» **What to do**
Restate exactly, and only, the lines from the one containing "DFT (PBEsol) gives" through the end of the entries, keeping both endpoints.
*** Opening of Given data ***
DFT results

Crystal	Symmetry	Case	Method	Result
(101) Sm$_{2}$C$_{2}$Te surface	C2/c	-	r2SCAN	work function 3.1 eV
KCuTe$_{2}$	P4$_{2}$/ncm	-	r2SCAN+rVV10	density 4.68 g/cm³; energy above competing phases 92 meV/atom; cohesive energy 3.00 eV/atom
K$_{6}$BeO$_{4}$	P6$_{3}$mc	-	r2SCAN+rVV10	density 2.81 g/cm³; energy above competing phases 93 meV/atom; cohesive energy 3.41 eV/atom
CrOs$_{3}$	P6$_{3}$/mmc	-	r2SCAN	energy of formation 0.1 eV/atom
Mg16S15Br	I-43m	(211) surface	PBEsol	surface energy 0.7 J/m2
La$_{7}$Mo$_{7}$O$_{30}$	R$\bar{3}$	-	r2SCAN+U	density 6.09 g/cm³; energy above competing phases 1 meV/atom
Bi$_{2}$Nb$_{3}$S$_{6}$	P6$_{3}$/mcm	-	r2SCAN+rVV10	net moment 0.0 μB/atom
Rb$_{2}$InGe$_{4}$As$_{7}$	Cm	-	r2SCAN	density 4.54 g/cm³; energy above competing phases 38 meV/atom; cohesive energy 3.09 eV/atom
Calculated properties

DFT (PBEsol) gives orthorhombic MoAg (Cmmm) a unit cell dimension a of 3.403 Å, a b-axis length of 4.014 Å, a c-axis lattice parameter of 4.611 Å, a theoretical density of 10.75 g/cm^3, a mean nearest-neighbor separation of 2.631 Å and a d_min(Mo–first shell) of 2.631 Å.
PW91+U gives CsCrS2 (R-3m) a highest spin magnetic moment among all atomic sites of 3.033 Bohr magnetons.
DFT (PBE) gives an ultrathin sheet of ordered Mo₀.₅W₀.₅S₂ a computed lowest direct bandgap of 1.831 eV.
hybrid DFT (HSE06) gives tetragonal HfZrGeTiO₈ (I-4) a computed bandgap of 4.93 eV.
DFT (PBE) gives YInGa2O6 (Cm) (-1.2% uniaxial strain along [100]) an electron effective mass m* of 0.27 mₑ.
DFT (PBE) gives TaNb2CP2 (Cm) an E_form of -0.61 eV atom⁻¹.
revPBE predicts that hexagonal Na₂LiBiO₄ (P-6m2) (remark: without LO-TO splitting) has a highest-frequency Γ mode without LO–TO splitting of 495 cm^-1.
HSEsol predicts that orthorhombic Cs₂S₃ (Cmc2₁) has a computed bandgap of 2.40 eV.
PW91 predicts that hexagonal SrGa₂ (P6/mmm) has a volume of 26.4 Å^3/atom.
HSE06@PBE gives a sheet of SnBiSbTe4 (+2% biaxial strain in its plane) a computed lowest direct bandgap of 1.009 eV.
*** Close of Given data ***
» **Answer**
DFT (PBEsol) gives orthorhombic MoAg (Cmmm) a unit cell dimension a of 3.403 Å, a b-axis length of 4.014 Å, a c-axis lattice parameter of 4.611 Å, a theoretical density of 10.75 g/cm^3, a mean nearest-neighbor separation of 2.631 Å and a d_min(Mo–first shell) of 2.631 Å.
PW91+U gives CsCrS2 (R-3m) a highest spin magnetic moment among all atomic sites of 3.033 Bohr magnetons.
DFT (PBE) gives an ultrathin sheet of ordered Mo₀.₅W₀.₅S₂ a computed lowest direct bandgap of 1.831 eV.
hybrid DFT (HSE06) gives tetragonal HfZrGeTiO₈ (I-4) a computed bandgap of 4.93 eV.
DFT (PBE) gives YInGa2O6 (Cm) (-1.2% uniaxial strain along [100]) an electron effective mass m* of 0.27 mₑ.
DFT (PBE) gives TaNb2CP2 (Cm) an E_form of -0.61 eV atom⁻¹.
revPBE predicts that hexagonal Na₂LiBiO₄ (P-6m2) (remark: without LO-TO splitting) has a highest-frequency Γ mode without LO–TO splitting of 495 cm^-1.
HSEsol predicts that orthorhombic Cs₂S₃ (Cmc2₁) has a computed bandgap of 2.40 eV.
PW91 predicts that hexagonal SrGa₂ (P6/mmm) has a volume of 26.4 Å^3/atom.
HSE06@PBE gives a sheet of SnBiSbTe4 (+2% biaxial strain in its plane) a computed lowest direct bandgap of 1.009 eV.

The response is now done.